Wait, what’s that?! A little black box that you simply plug into a power outlet and it will suck up your room’s resonant bass frequencies? Designed to draw out lumps between 15Hz and 120Hz, PSI claim their new AVAA C20 is as effective as an acoustic bass trap 4 times the size. Is this a groundbreaking solution for those difficult rooms, or will it suck?


A common misconception when designing an acoustic space or treating an existing structure is that you have to try and absorb all frequencies. Although this is very effective for most frequencies, if you’re in a small to medium sized room, there is little you can do about the very low end. You’re much better off letting those frequencies escape somehow. That is unless you can “suck” them out with this new acoustic absorber from PSI.

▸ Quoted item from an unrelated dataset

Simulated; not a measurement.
{"formula": "Ca8Ir2Cu", "space_group": "Cm", "property": "plasma frequency and Fermi velocity", "method": {"name": "r²SCAN", "program": "The DFT code and BoltzTraP2 26.3.1", "known_error": "In our tests on 28 metals, its plasma frequencies missed the measured ones by 13% in the median and were mostly too high, most of all in the magnets Fe and FeSn, at 1.7 and 2.6 times the measured."}, "notes": ["BoltzTraP2 interpolated the bands from 1412 irreducible k-points. The sums over the Fermi surface are at 300 K, without spin–orbit coupling. The plasma frequency is Drude's, unscreened. All electrons are taken to have one mean free path λ, which isn't calculated. Correlations that make electrons heavier are left out."], "values": {"plasma_frequency_eV": 2.03, "rms_fermi_velocity_1e5_m_per_s": 3.18, "resistivity_times_mean_free_path_1e-16_ohm_m2": 40.4, "lowest_plasma_frequency_eV": 1.79, "highest_plasma_frequency_eV": 2.34, "resistivity_times_mean_free_path_along_best_axis_1e-16_ohm_m2": 30.4, "resistivity_times_mean_free_path_along_worst_axis_1e-16_ohm_m2": 49.5}, "structure": {"cell": {"a": 8.846, "b": 12.909, "c": 5.893, "beta": 105.29}, "sites": [["Ca", "2a", 0, 0, 0], ["Ca", "2a", 0.2501, 0, 0.5866], ["Ca", "4b", 0.1211, 0.2673, 0.7876], ["Ca", "4b", 0.3235, 0.3641, 0.3721], ["Ca", "4b", 0.423, 0.1365, 0.1933], ["Ir", "4b", 0.1253, 0.1854, 0.291], ["Cu", "2a", 0.6223, 0, 0.9415]], "relaxed_in": "r²SCAN", "starting_structure": "a calculated one from the Alexandria database"}, "ground_state": {"method": "r²SCAN", "program": "dft", "energy_above_hull_meV_per_atom": 75, "magnetic_order": "none"}, "notes_on_the_results": {"notes": ["The plasma frequency is 2.34 eV at 2° from c, 1.91 along b and 1.79 at 2° from the normal to the bc plane, with a root mean square of 2.03. On their own k-mesh, these sums have 0.46 states per eV and atom at the Fermi level.", "The resistivity times λ is 30.4 × 10⁻¹⁶ Ω m² along c, 47.3 along b and 49.5 normal to the bc plane, with a harmonic mean of 40.4."]}, "run_times": {"this_property": ["r²SCAN single point with band energies, 7 runs (11 atoms, 150 k-points): from 22 s (bands at 74 k-points) to 1.7 min (bands at 1,412 k-points) on 16 vCPUs (AMD EPYC), summing to 5.7 min.", "BoltzTraP2, band interpolation and Boltzmann transport, 4 runs (11 atoms): from 2 s (5 bands, 74 irreducible k-points) to 12 s (6 bands, 1,412 irreducible k-points) on 4 vCPUs (AMD EPYC), summing to 21 s.", "Together these used 92 vCPU-minutes."]}}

I myself have just setup some monitoring in a domestic environment for additional workflow reasons and, as expected, there are lumps in the lower frequencies. As it’s a domestic environment, huge bass traps don’t seem appropriate, so this is really intriguing. As nearly all of us work out of small facilities these days for at least some of the time – if not all – this looks like a great alternative.


It’s not much to look at, just a black box with a grill on the front shaped to fit in the corner of a room where bass trapping is usually required. It is designed to absorb standing modes between 15 and 120 Hz in a room by acting like “a hole in the wall much larger than the dimensions of the AVAA”. Unsurprisingly, it isn’t very clear how the AVAA works. It appears to measure the incoming sound waves with a microphone and counter-act them with a transducer style membrane, without emitting the polar opposite wave.

I’m really curious to try a pair of these AVAA’s and feel this is the perfect time for a product release like this. However, listed with one UK distributor for 1,586.00 GBP ex.VAT each, having just a pair would cost more than most home studio monitor systems. They recommend having a minimum of 4 in a small to medium sized room which soon adds up to a lot of money. Personally, until I try these, I can’t help but feel they’ve priced them out of the market they’re ideal for.